Seven weeks later, we had a week in Mooloolaba between me finishing one job and starting another. The idea that had begun to germinate in Bali started to grow. Was it really so crazy? Could we actually pack up our lives and move to the Sunshine Coast? We’d always said we would… someday. Had someday arrived?
What were we staying in Sydney for? I liked my job. I loved our friends, our family, and our house. But I didn’t like my life. In hindsight, it barely felt like one: three hours a day commuting, writing every night and all weekend, squeezing friends and family into tiny rationed gaps of time, no room for fun, rest, or exercise. I was a heart attack waiting to happen.
What were we doing it for?

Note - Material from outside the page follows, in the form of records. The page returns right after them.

Orthorhombic Ca2LuNi3O7 from first principles

The starting structure is that of Ba2LuCu3O7 (Pmmm), with Cu replaced by Ni, and Ba replaced by Ca.

VASP relaxed the atoms and the lattice in PBE+U, with PBE PAW potentials (O, Ca_pv, Ni_pv, Lu_3), a 520 eV cutoff, Gaussian smearing of 0.05 eV, U = 6.2 eV on Ni d and 6×6×2 k-points along the computed cell's own vectors. r2SCAN was run once at that geometry, with no U, from the same starting spins. The spins are collinear and spin–orbit coupling is left out, so no moment has an orbital part. An atom's moment is the part within a sphere round it, so the atoms' moments needn't add up to the cell's. In a test, such moments on V to Ni lay typically 0.2 to 0.4 μB from measured ordered moments. In a test, a search of spin orders like the one below ended with antiparallel spins for three in four known antiferromagnets, and with parallel ones for seven in eight ferromagnets.

Computing times, on virtual CPUs of a shared Intel Xeon server
Method | k-points | Work | Runs | Total CPU time
PBE+U (VASP) | 6×6×2 | 1 cell of 13 atoms, relaxed | 22 | 22 h
r2SCAN (VASP) | 6×6×2 | 1 cell of 13 atoms, fixed geometry | 1 | 29 min
A total includes any relaxation, mostly from another method's geometry, and further runs for band edges, spin states, other properties or references, whose cells and meshes can differ.

A machine-learned potential finds that the relaxed structure, once disturbed, distorts and gains about 53 meV per atom or more. With the Lu_3 pseudopotential, Lu's bonds to O and F come out up to about 1% shorter than in all-electron runs with the same functional, and volumes up to 4% smaller. In a metal, r2SCAN tends to overstate moments. The PBE+U formation energy is against the pure elements, each relaxed by the same method but with no U on Ni. It includes the fitted corrections of Wang et al. (2021) that the Materials Project uses: −0.687 eV for each O and −2.541 eV for each Ni. In a test on known compounds, such values lay typically 0.05 eV per atom from measured enthalpies, and over 0.18 in one case of ten. It doesn't show whether the crystal is stable against other compounds.

Net spin moment of the 13-atom cell: PBE+U gives 5.00 μB, r2SCAN gives 4.00 μB
Formation energy: PBE+U gives −2.210 eV/atom
Volume: PBE+U gives 12.20 Å³ per atom

In PBE+U the state given has parallel spins, and no gap or one of under 0.1 eV. Its spins started with sizes of 3 μB on Ni. The crystal was first relaxed from a start with parallel spins, and two other patterns of signs were then tried at that geometry. The first state is the one given. The nearest other had antiparallel spins that cancel, and lay within 1 meV per atom of Ni of it, above or below. So small a difference leaves the true order open. The relaxation kept the symmetry of the atoms and their starting spins. Any distortions of under 0.02 Å were then averaged out. r2SCAN reached another spin state than PBE+U did.

The crystal is orthorhombic, Pmmm (No. 47), with a = 3.658 Å, b = 3.898 Å, c = 11.119 Å. These and the sites are of the conventional cell, and the computed one has 13 atoms.

Element | Site | Position | Spin moment in PBE+U (μB) | Spin moment in r2SCAN (μB)
O | 1e | 0, 1/2, 0 | −0.05 | −0.05
O | 2r | 0, 1/2, 0.3703 | 0.00 | 0.04
O | 2s | 1/2, 0, 0.3801 | 0.00 | 0.05
O | 2q | 0, 0, 0.1650 | 0.05 | 0.12
Ca | 2t | 1/2, 1/2, 0.1841 | 0.00 | −0.01
Ni | 2q | 0, 0, 0.3415 | 1.64 | 1.38
Ni | 1a | 0, 0, 0 | 1.57 | 0.76
Lu | 1h | 1/2, 1/2, 1/2 | 0.01 | −0.01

What if, instead of struggling to pay the mortgage and being permanently exhausted, we stepped off the treadmill and actually lived? Was that even possible?
Yes. But not in Sydney.
Reading that post from ten years ago brought all of it flooding back.

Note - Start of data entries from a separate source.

Monoclinic CoBiS3 from first principles

This crystal was derived from CoPS3 (C2/m) by replacing P by Bi.

Structure relaxed by r2SCAN+rVV10 in the program VASP. Also run on that structure: the hybrid HSE06 (VASP). Relaxed separately: rev-vdW-DF2 (VASP).

Computing times, on virtual CPUs of a shared Intel Xeon server
Method | k-points | One run
r2SCAN+rVV10 (VASP) | 6×6×5 | 4.2 min on 16 CPUs
rev-vdW-DF2 (VASP) | 6×6×5 | 2.5 min on 6 CPUs
LAK (VASP) | 6×6×5 | 7.2 min on 6 CPUs
HSE06 (VASP) | 4×4×3 | 25 min on 16 CPUs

We did sell. We did move. We did make the sea change. Yes, it was a massive financial risk, but in hindsight it wasn’t just the best option — it was the only one. If we’d stayed in Sydney and tried to hang on, we might have lost everything.
It was a leap, but one that now feels inevitable for a plan begun under a Taurus New Moon.
The plan took almost twelve months to come together, but once we committed, we plotted it carefully and stuck to our guns — stubbornly, and despite plenty of opposition and guilt.
It required letting go of so much, both physically and emotionally. Unusually for me, I was the one who struggled most with that part.
The whole experience also taught us the value of having a buffer — a very Taurean concept. We had a Plan B for a rainy day, a Plan C for Plan B, and a Plan D for Plan C. Thank goodness we did, because financially things became very tight for a while, and it was that buffer that carried us through.
The important thing, though, was that going back was never Plan B. Every backup plan we made was about supporting Plan A, not escaping from it the moment things became difficult.
At first, I worried endlessly about money — about going from two corporate salaries to one. I worried there wouldn’t be enough, that we weren’t enough, that we didn’t have enough. In the end, none of that mattered nearly as much as I thought it would.
Ten years later, I can say without hesitation that letting go and making the move was one of the best decisions we’ve ever made. He’s healthier than he’s been in decades, and while I’m still stubbornly hanging onto my weight, I’m healthier too — at least on the inside.
Emotionally, we’re both worlds away from where we were back then. I haven’t completely let go of everything that was weighing me down, but I’ve slowed down. I’m more grounded. I appreciate life, nature, and all the things I never had time for when I was busy being busy… and busy drowning.
Anyways, enough about me. Somewhere in your chart is Taurus, and wherever 25° Taurus 58’ falls is where you may need to let go of something weighing you down or holding you back. It’s where you’re asked to recognise what’s enough — or create the buffer you need if it genuinely isn’t. It’s where you can plant seeds for future abundance, and not just financially.
Make a plan. Stick to it. Have a backup — but make sure that backup supports the dream rather than becoming an escape clause for when things get hard.
And remember: Taurus is about the long haul, not quick wins.